The submarket’s inventory contains 87 buildings and about 5.8 million sf of net rentable area. Unlike other Houston submarkets, NASA/Clear Lake is tied to the national space program at Johnson Space Center. And unlike most other submarkets, it rang up in the black for the second quarter.

The submarket’s space connection is a mixed blessing. Admittedly, it is not dependent on the larger Houston economy, but it is prey to political whims because it depends so heavily on the federal budget. Davidson says every three or four years, local businessmen and politicians trek to Washington, DC to help ensure the commitment of federal dollars to the area. In a previous GlobeSt.com article, Davidson told about a scare six months ago when critical funding was up in the air for Johnson Space Center. That threat is long gone and Boeing’s expansion is clear proof that federal contracts are alive and well in the market.

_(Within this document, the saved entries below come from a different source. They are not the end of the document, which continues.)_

| Formula | Space group | Case | experiment | Functional | Remark | Result |
|---|---|---|---|---|---|---|
| Hg2Cd2S3Se | Pmm2 | - | - | HSE06 | - | onset of strong absorption (10 per μm) 2.757 eV; reflectance at 589 nm 18.73 %; refractive index at 589 nm 2.498; extinction coefficient at 589 nm 0.245; refractive index at 193 nm 2.563; extinction coefficient at 193 nm 1.359 |
| Ru5Ga3 | Cmmm | - | - | PBEsol | - | net moment 0.25 μB per atom |
| Ta | Fd-3m | - | Ta (P-421m): volume 18.41 Å³/atom (diffraction) | BEEF-vdW | - | volume 18.9 Å³ per atom |
| Ba3Sn2Ge2 | Immm | - | - | r2SCAN | - | density 5.458 g/cm³; mean distance to the nearest neighbour 3.095 Å; lattice constant a 4.446 Å; lattice constant b 5.209 Å; lattice constant c 20.88 Å; mean distance from the Sn site to its 3 nearest neighbours 2.830 Å |
| CoPt3Al12 | P4/mmm | (001) in-plane biaxial strain of -0.75% | - | MS1 | - | volume 14.4 Å³ per atom |
| Cs2AgAuCl6 | I4/mmm | +2.4% uniaxial strain along [001] | - | rSCAN | - | hole mass (harmonic mean over directions) 0.378 m_e |
| TiTe (titanium monotelluride) | P-6m2 | - | TiTe (P63/mmc): volume 20.34 Å³/atom (diffraction) | OFR2 | - | volume 20.8 Å³ per atom |
| InAlB2Sb4 | I-42m | - | - | HSE06 | - | calculated band gap 0.22 eV |
| D022 TaPd3 | I4/mmm | +2.4% strain applied along the [100] axis | - | rSCAN | - | density of states within about 0.2 eV of the Fermi level 0.358 states/eV per atom; mean Fermi velocity 5.379 10⁵ m/s |
| CsHgNO3Cl2 | P63/mmc | under biaxial strain of +1% in the (10-10) plane, other dimensions fixed | - | PBEsol | - | mean electron mass 1.01 electron masses |
| GaSnBi2 | Fm-3m | - | - | AM05 | doubtful | mean Fermi velocity 9.910 10⁵ m/s |
| Ta2NbMo3 | R-3m | lattice parameters set to Hf2NbMo3 values | - | LDA (VWN)+SOC | - | density of states within about 0.2 eV of the Fermi level 0.849 states/eV per atom |
| YUBi2 | P4/mmm | - | - | r2SCAN | - | energy of formation -0.77 eV per atom |
| CrCu2 | I4/mmm | - | - | PBEsol+SOC | - | density of states within about 0.4 eV of the Fermi level 0.658 states/eV per atom; largest spin moment on one atom 3.035 μB; largest orbital moment on one atom, in size 0.016 μB |
| Kr (krypton) | Fm-3m | under an applied pressure of 4 GPa | Kr (solid, Fm-3m) at ambient pressure: refractive index 1.346 (at 546.1 nm, solid at the triple point) | LDA | - | onset of strong absorption (10 per μm) 8.123 eV; reflectance at 589 nm 7.199 %; refractive index at 589 nm 1.733; extinction coefficient at 589 nm 0.000; refractive index at 193 nm 1.961; extinction coefficient at 193 nm 0.000 |
| AsSb2S4 | R-3m | - | - | LDA | doubtful: it includes the strain energy of another functional's geometry | energy of formation -0.27 eV per atom |
| Bi2Te3O10 | C2/c | -2.25% biaxial strain in the (001) plane | - | r2SCAN | - | mean electron mass 2.13 electron masses |
| Zn3CuSe4 | P-43m | - | - | mBEEF | - | energy of formation -0.54 eV per atom |
| Pt2NiCuAl6 | P3m1 | lattice parameters set to Pt2NiAgAl6 values | - | optB88-vdW | - | density of states within about 0.2 eV of the Fermi level 0.203 states/eV per atom |
| Rh2NiCuAl4 | Amm2 | on the lattice of Co2NiCuAl4 | - | LDA | - | density of states within about 0.2 eV of the Fermi level 0.358 states/eV per atom |
| Ag2InBiI6 | R3 | - | - | r2SCAN | - | volume 41.4 Å³ per atom |
| Sb6MoO12 | R-3 | - | - | HSE06 | - | calculated smallest direct gap 3.136 eV; shear modulus (Hill average) 9.74 GPa; Young's modulus (Hill average) 23.30 GPa; elastic constant C11 18.02 GPa; elastic constant C12 5.19 GPa; elastic constant C13 3.83 GPa |
| GeCu2O4 | C2/c | (110) in-plane biaxial strain of -1% | - | r2SCAN | - | volume 10.7 Å³ per atom |
| Y2MnCuSi4 | Amm2 | - | - | PET-OMat-S (machine-learned potential) | - | volume 17.0 Å³ per atom |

Davidson says the market’s flightiness makes development of new product extremely difficult. Buildings with NASA contractors as anchor tenants have problems getting financing. Therefore, he does not believe additional buildings will be added to existing six class A inventory, with a modest 961,655 sf of office space. With that being the case, the outlook is rosy for the 38 class B office buildings and their combined 3.1 million sf.